Led by strong results from Accenture Plc and Oracle Corp which paved way to anticipation of better results from Indian IT companies in the coming quarters, information technology stocks rallied on Friday. This has resulted in the IT indices climbing four per cent — becoming the largest index gainer for the day.

The BSE IT index climbed up by 4.02 per cent on Friday, when the broader index — Sensex — went up by 2.53 per cent. On the NSE, CNX IT went up 4.06 per cent.

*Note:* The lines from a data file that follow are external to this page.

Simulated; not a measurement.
{"formula": "BaCuZn", "space_group": "P6_3/mmc", "property": "electric field gradients and quadrupole couplings", "method": {"name": "r²SCAN", "program": "dft", "known_error": "In our tests on 74 crystals, 83 quadrupole couplings of various elements lay typically 10% from the measured ones, and within 25% four times in five, though small ones can be far off."}, "notes": ["The gradients are for atoms at rest. Vzz is the tensor's principal value of largest size. A coupling is the size of eQVzz/h, for the isotope's tabulated quadrupole moment Q (Stone, IAEA, INDC(NDS)-0833, 2021)."], "caution": "Some of these results are doubtful; see the notes after them.", "values": {"sites": {"Ba": {"Vzz_1e21_V_per_m2": -6.68, "asymmetry": 0.0, "isotope": "137Ba", "quadrupole_coupling_size_MHz": 38.1, "highest_NQR_line_MHz": 19.1}, "Cu": {"Vzz_1e21_V_per_m2": 4.15, "asymmetry": 0.0, "Vzz_axis": "along c", "isotope": "63Cu", "quadrupole_coupling_size_MHz": 22.1, "highest_NQR_line_MHz": 11.0}, "Zn": {"Vzz_1e21_V_per_m2": 6.67, "asymmetry": 0.0, "isotope": "67Zn", "quadrupole_coupling_size_MHz": 19.7, "highest_NQR_line_MHz": 5.9}}}, "structure": {"cell": {"a": 4.467, "c": 9.149}, "sites": [["Ba", "2a", 0, 0, 0], ["Cu", "2c", "1/3", "2/3", 0.25], ["Zn", "2d", "1/3", "2/3", 0.75]], "relaxed_in": "r²SCAN", "starting_structure": "a calculated one from the Alexandria database"}, "ground_state": {"method": "r²SCAN", "program": "dft", "energy_above_hull_meV_per_atom": 55, "magnetic_order": "none"}, "notes_on_the_results": {"notes": ["By Löwdin's projections, Cu's d orbitals hold 9.81 electrons, and dxy + dx²−y² − (dxz + dyz)/2 − dz² is −0.01, with z along the axis of Vzz. These counts move charge from anions to cations, so they compare only between sites with like neighbours, and to about 0.03 electron. A positive imbalance makes Vzz more positive, but uneven p orbitals, which aren't counted, often outweigh it.", "At Ba and Zn, a coarser mesh of k-points may change the gradient by up to a quarter, or by 0.04 × 10²¹ V/m² where it is small."]}, "run_times": {"this_property": ["r²SCAN single point with electric field gradients, 2 runs (6 atoms): 12 s (1,372 k-points) and 20 s (2,916 k-points) on 4 vCPUs (AMD EPYC).", "r²SCAN single point (6 atoms, 726 k-points): 26 s on 4 vCPUs (Intel Xeon).", "Together these used 3.9 vCPU-minutes."]}}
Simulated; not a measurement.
{"formula": "BaLaCuTeSeS", "space_group": "Pnma", "property": "spin–orbit splittings at the band edges", "method": {"name": "r²SCAN with spin–orbit coupling", "program": "dft", "known_error": "In our tests on 11 semiconductors with no atom heavier than tellurium, r²SCAN's split-off energies were typically 5% under the measured ones (in Carrier and Wei, arXiv:cond-mat/0403409), while its gaps are usually too narrow, and its spin splittings have had only one test against measurement (Sakano et al., arXiv:1205.3005)."}, "notes": ["The bands, and so the gap, were made self-consistent with spin–orbit coupling, with no atom moved.", "The crystal has an inversion, which with time reversal keeps every level twofold, so no band's spins are split.", "The remaining notes are on the crystal's structure and ground state.", "r²SCAN+rVV10 puts Cu's and Ag's filled d levels too high, so such a compound's gap is typically 0.6 to 1.1 eV too narrow, and can close."], "caution": "Some of these results are doubtful; see the notes after them.", "structure": {"cell": {"a": 11.739, "b": 4.419, "c": 12.451}, "sites": [["Ba", "4c", 0.208, 0.25, 0.0163], ["La", "4c", 0.0135, 0.25, 0.6866], ["Cu", "4c", 0.2452, 0.25, 0.2874], ["Te", "4c", 0.4494, 0.25, 0.3663], ["Se", "4c", 0.1028, 0.25, 0.4359], ["S", "4c", 0.2715, 0.25, 0.706]], "relaxed_in": "r²SCAN+rVV10", "starting_structure": "a calculated one from the Open Quantum Materials Database"}, "values": {"r²SCAN_gap_without_the_coupling_eV": 1.06, "r²SCAN_gap_with_the_coupling_eV": 1.02, "valence_top_at": "Γ", "conduction_bottom_at": "Γ", "valence_spin_splitting_meV": 0, "valence_spin_splitting_coefficient_α_eV_Å": 0, "conduction_spin_splitting_meV": 0, "conduction_spin_splitting_coefficient_α_eV_Å": 0}, "ground_state": {"method": "r²SCAN+rVV10", "program": "dft", "energy_above_hull_meV_per_atom": 70, "magnetic_order": "none"}, "notes_on_the_results": {"notes": ["Without the coupling, the valence edge at Γ has three levels within 224 meV. With it, the second pair of levels there lies 107 meV lower than the first, and the third 271 meV lower. The closest fit to one threefold level has a split-off energy of 141 meV. That doesn't count as a value, since without the coupling another level lies only 103 meV beyond them, and may be among those pairs.", "Without the coupling, the conduction edge isn't a threefold level that lies clear of the other bands, so it gets no split-off energy.", "The remaining notes are on the crystal's structure and ground state.", "Started from a learned potential's guess instead, DFT relaxes the crystal into another form, with space group Pnma and 27.81 Å³ per atom, which is 42 meV per atom lower, and which the energy above the hull doesn't count."]}, "run_times": {"this_property": ["r²SCAN single point (24 atoms, 20 k-points): 34 s on 4 vCPUs (Intel Xeon).", "r²SCAN single point (24 atoms, 72 k-points): 11 s on 16 vCPUs (AMD EPYC).", "r²SCAN single point with band energies (24 atoms, 20 k-points, bands at 54 k-points): 29 s on 16 vCPUs (Intel Xeon).", "r²SCAN single point with band energies (24 atoms, 20 k-points, bands at 4 k-points): 39 s on 4 vCPUs (Intel Xeon).", "r²SCAN+SOC single point with band energies (24 atoms, 20 k-points, with a search for the band edges over many further k-points): 45 s on 16 vCPUs (AMD EPYC).", "Together these used 28 vCPU-minutes."]}}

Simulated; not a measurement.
{"formula": "SrAg4Sn2", "space_group": "P4_2/mnm", "property": "plasma frequency and Fermi velocity", "method": {"name": "r²SCAN", "program": "The DFT code and BoltzTraP2 26.3.1", "known_error": "In our tests on 28 metals, its plasma frequencies missed the measured ones by 13% in the median and were mostly too high, most of all in the magnets Fe and FeSn, at 1.7 and 2.6 times the measured."}, "notes": ["BoltzTraP2 interpolated the bands from 2958 irreducible k-points. The sums over the Fermi surface are at 300 K, without spin–orbit coupling. The plasma frequency is Drude's, unscreened. All electrons are taken to have one mean free path λ, which isn't calculated. Correlations that make electrons heavier are left out."], "structure": {"cell": {"a": 8.389, "c": 4.532}, "sites": [["Sr", "2a", 0, 0, 0], ["Ag", "8i", 0.1482, 0.5921, 0], ["Sn", "4f", 0.2838, 0.2838, 0]], "relaxed_in": "r²SCAN", "starting_structure": "a calculated one from the Alexandria database"}, "values": {"plasma_frequency_eV": 4.23, "rms_fermi_velocity_1e5_m_per_s": 5.7, "resistivity_times_mean_free_path_1e-16_ohm_m2": 16.9, "lowest_plasma_frequency_eV": 3.83, "highest_plasma_frequency_eV": 4.93, "resistivity_times_mean_free_path_along_best_axis_1e-16_ohm_m2": 13.2, "resistivity_times_mean_free_path_along_worst_axis_1e-16_ohm_m2": 19.6}, "ground_state": {"method": "r²SCAN", "program": "dft", "energy_above_hull_meV_per_atom": 71, "magnetic_order": "none"}, "notes_on_the_results": {"notes": ["The plasma frequency is 3.83 eV in the ab plane and 4.93 along c, with a root mean square of 4.23. On their own k-mesh, these sums have 0.48 states per eV and atom at the Fermi level.", "The resistivity times λ is 19.6 × 10⁻¹⁶ Ω m² in the ab plane and 13.2 along c, with a harmonic mean of 16.9."]}, "run_times": {"this_property": ["r²SCAN single point with band energies, 15 runs (14 atoms, 160 k-points): from 13 s (bands at 36 k-points) to 2.0 min (bands at 740 k-points) on 16 vCPUs, summing to 14 min.", "BoltzTraP2, band interpolation and Boltzmann transport, 6 runs (14 atoms, 6 bands): from 4 s (36 irreducible k-points) to 66 s (2,958 irreducible k-points) on 4 vCPUs (AMD EPYC), summing to 96 s.", "Together these used 3.7 vCPU-hours."]}}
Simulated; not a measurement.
{"formula": "C14H8N6S2", "space_group": "P-1", "property": "spin–orbit splittings at the band edges", "method": {"name": "r²SCAN with spin–orbit coupling", "program": "dft", "known_error": "In our tests on 11 semiconductors with no atom heavier than tellurium, r²SCAN's split-off energies were typically 5% under the measured ones (in Carrier and Wei, arXiv:cond-mat/0403409), while its gaps are usually too narrow, and its spin splittings have had only one test against measurement (Sakano et al., arXiv:1205.3005)."}, "notes": ["The bands, and so the gap, were made self-consistent with spin–orbit coupling, with no atom moved.", "The crystal has an inversion, which with time reversal keeps every level twofold, so no band's spins are split.", "Coordinates of k are in the reciprocal axes of the conventional cell.", "The remaining notes are on the crystal's structure and ground state.", "In a crystal of molecules, the gap in r²SCAN+rVV10 was typically 35 to 45% narrower than by G₀W₀ in our tests."], "structure": {"cell": {"a": 6.123, "b": 8.943, "c": 12.015, "alpha": 84.79, "beta": 85.03, "gamma": 78.49}, "sites": [["C", "2i", 0.0375, 0.1473, 0.3817], ["C", "2i", 0.1427, 0.0245, 0.7001], ["C", "2i", 0.1491, 0.8793, 0.6658], ["C", "2i", 0.2099, 0.8866, 0.3573], ["C", "2i", 0.2197, 0.0288, 0.3943], ["C", "2i", 0.2642, 0.1545, 0.9553], ["C", "2i", 0.2685, 0.1198, 0.0701], ["C", "2i", 0.3017, 0.5774, 0.2324], ["C", "2i", 0.3033, 0.6229, 0.1153], ["C", "2i", 0.3953, 0.7559, 0.3723], ["C", "2i", 0.4262, 0.1707, 0.1259], ["C", "2i", 0.4289, 0.7467, 0.9343], ["C", "2i", 0.4386, 0.6181, 0.3155], ["C", "2i", 0.4478, 0.7161, 0.0498], ["H", "2i", 0.0405, 0.2595, 0.4082], ["H", "2i", 0.142, 0.1181, 0.9088], ["H", "2i", 0.1511, 0.0558, 0.1147], ["H", "2i", 0.2952, 0.7891, 0.6745], ["H", "2i", 0.285, 0.0515, 0.7367], ["H", "2i", 0.3048, 0.7038, 0.894], ["H", "2i", 0.3658, 0.0453, 0.4328], ["H", "2i", 0.4324, 0.1478, 0.2158], ["N", "2i", 0.0325, 0.8607, 0.3094], ["N", "2i", 0.1544, 0.4896, 0.2662], ["N", "2i", 0.1537, 0.5682, 0.0648], ["N", "2i", 0.3811, 0.4801, 0.6534], ["N", "2i", 0.4022, 0.2341, 0.8955], ["N", "2i", 0.4534, 0.2429, 0.5548], ["S", "2i", 0.0236, 0.4702, 0.1581], ["S", "2i", 0.2736, 0.4016, 0.5599]], "relaxed_in": "r²SCAN+rVV10", "starting_structure": "a measured one from the Crystallography Open Database"}, "values": {"r²SCAN_gap_without_the_coupling_eV": 2.77, "r²SCAN_gap_with_the_coupling_eV": 2.77, "valence_top_at": "Γ", "conduction_bottom_at": "near k = (0.3, 0.42, −0.31)", "valence_spin_splitting_meV": 0, "valence_spin_splitting_coefficient_α_eV_Å": 0, "conduction_spin_splitting_meV": 0, "conduction_spin_splitting_coefficient_α_eV_Å": 0}, "ground_state": {"method": "r²SCAN+rVV10", "program": "dft", "energy_above_hull_meV_per_atom": 266, "magnetic_order": "none"}, "notes_on_the_results": {"notes": ["Without the coupling, neither edge is a threefold level that lies clear of the other bands, so no split-off energy is given.", "The remaining notes are on the crystal's structure and ground state.", "Its volume ends 6% smaller than in the measured structure from which it began. The calculation leaves out thermal and zero-point expansion."]}, "run_times": {"this_property": ["r²SCAN single point, 2 runs (60 atoms): 11 s (16 k-points) and 32 s (72 k-points) on 16 vCPUs (Intel Xeon).", "r²SCAN single point with band energies, 3 runs (60 atoms, 16 k-points): from 12 s (bands at 15 k-points) to 53 s (bands at 75 k-points) on 16 vCPUs (Intel Xeon), summing to 1.8 min.", "r²SCAN+SOC single point with band energies (60 atoms, 16 k-points, with a search for the band edges over many further k-points): 40 s on 16 vCPUs (Intel Xeon).", "Together these used 50 vCPU-minutes."]}}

The results of the two companies topped analyst estimates, with Accenture's revenues growing by 17 per cent (in dollar terms) and Oracle's revenues growing by 30 per cent.

FT, Infosys lead

The rise in the BSE IT index was mainly led by Financial Technologies (FT), Infosys and Wipro. The FT stock went up by around seven per cent to end the day at Rs 822.60. The Infosys stock was up by 5.23 per cent closing at Rs 3,162, while Wipro closed at Rs 455.85.

“IT stocks have shown robust growth and are expected to perform better. However, the rally in IT stocks was steep and they have become slightly more expensive. Investors need to take care to see that they do not invest in a hurry in a runaway market like this,” said Mr K Jayaraman, Consultant and Equity Research Advisor, Bonanza Portfolio.

Underperformer

The BSE IT index has gone up by 5.8 per cent in the last seven months. However, this calendar year, to date, the index dropped by 0.4 per cent. According to a report by Nomura, during the past three months, both Infosys and TCS have fallen by 7–12 per cent in absolute terms, against a 10 per cent decline in the Nifty Index. “We believe that the fall is largely due to an increase in global investor preference for MNC stocks over the Indian IT players because of significant increase in valuation differentials, which have narrowed after the correction in the Indian IT stocks and improving growth outlook at MNC players, coupled with margin improvements,” explained the report.

However, other factors that have led to the surge in IT stock prices have been the standard long-term contracts, good order books and the fact that investors are now using these stocks to cushion their possible losses in an unpredictable market.

“IT stocks have now become more of a defensive bet, owing to their good, long–term performance prospects. Earlier, FMCG stocks were seen as a good defensive bet. Now, whenever there is uncertainty in the market, investors take cover in these stocks,” said Mr Jagannadham Thunuguntla, Head of Research, SMC India.